Why did you decide to feature this wild ingredient?
We're a gastropub, so that gives us free license to really do anything we want to do and try to tie to the beers that we have or the philosophy of this place. Within the vein of what we are, it's a perfect item. It's interesting, it's not everywhere else, it definitely has our spin on it. It has a little bit of our own version brewing in it by making our own [fire cider] vinegar. We actually make our own vinegars, too. We like to have those spins on things that have some history to it, some newness to it, something that fits with the drinks you're having. While it may not be mainstream, it tastes great if you've ever had it. It's not weird just to put weirdness out there,. It's, like, weird you should try it. And you'll probably have it again.
What makes having this item in your kitchen special?

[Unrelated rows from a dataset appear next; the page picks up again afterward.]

Simulation summary

formula & space group & system & experiment & functional & remark & bulk modulus [GPa] \\
\hline
Mn₂HgPb & P4/mmm & - & - & PET-OMat-S (machine-learned potential) & not the ground state & 44 \\
α-Ta & - & - & bulk modulus 192 GPa (bcc) & PBE & - & 195 \\
In₂Au₃Sn₂ & C2/m & - & - & PET-OMat-S (machine-learned potential) & doubtful: it relaxed to a cell whose proportions differ from the given one's by over 8% & 51 \\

It's very non-traditional. If you haven't had sweetbreads and it's on your bucket list.. well, it should be on your bucket list because it is very, very good. You should have them at least once in your life. If you've had them, you've probably had them very French-style, which is how it's usually done. Traditional style is soft sweetbreads and mushrooms. Or you have a blanquette de veau, where you have white wine and cream reduced with sweetbreads and mushrooms and you put it with puff pastry — very rich and very over the top.
What we do is we fry it to give it that crisp texture on the outside, so it's very crispy to make it comforting, and then you have that nice, creamy sweetness on the inside. So, because of the crispness and neutrality of the meat, we've gone with a rather aggressive treatment on sauces, which you don't normally see. We do it with a Tennessee sorghum fire cider [sauce] and a black pepper aioli. So, you go between crispy, rich sweetbread to a fat, garlicky, rich aioli, and then you have that fire cider vinegar with the sorghum that cuts right through. You can make the perfect bite — y'know, get all three on one fork. Or you can go back and forth and balance it out yourself. It's fun to eat.

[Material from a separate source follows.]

Computed values

the gas-phase dissociative electron attachment e⁻ + Nb(OMe) → Nb + OCH3⁻ was studied in r2SCAN-D4//ωB97X-D3(BJ) (remark: not checked against measurements), where its thermochemical threshold at 0 K equals 2.69 eV.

At the PET-MAD-S 1.6 (machine-learned potential) level, rock-salt CHf (+2% uniaxial deformation along [001]) shows an atomic volume of 13 Å³/atom. According to r2SCAN, Ag2InSn (Cmmm) has an a-axis length of 6.177 Å, a cell length b of 8.668 Å, a c-axis length of 3.155 Å, a ρ of 8.833 g/cc, an average nearest-neighbor distance of 3.089 Å and a shortest Sn–neighbor distance in the first coordination shell of 3.089 Å.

Raw, unsliced sweetbreads.
Sweetbreads which have been sliced and poached overnight.
The sliced sweetbreads undergo a three-step batter process. McMillan seasons the slices with salt and pepper, hits them with rice flour, dips them in buttermilk and coats them with a final layer of rice flour.
McMillan works the batter assembly line and prepares a quick black pepper aioli, which comes with the fried sweetbreads dish.
Fried, sliced sweetbreads rests in a frying basket.
An array of house-made vinegars, including the fire-glazed cider vinegar (third from left) and fresh produce is displayed in the open kitchen. Horseradish, ginger, orange, chilies and garlic sit in cider vinegar for 90 days. Sorghum syrup is then added to the infused vinegar to add thickness and sweetness. Says McMillan: “We take that acidity and the chili and the garlic, which is still thin like vinegar, then we add the sorghum to it and it gives it a greater viscosity. So it's more like vinaigrette with no oil in it.”
McMillan garnishes the fried sweetbreads with chopped chives.
Fried sweetbreads with garlic aioli, Tennessee sorghum fire-glazed cider and chopped chives.
A close-up of the aromatic fried sweetbreads.
McMillan poses with his fried sweetbreads dish, $12.
McMillan with line cook Alejandro Lagunas and their dish.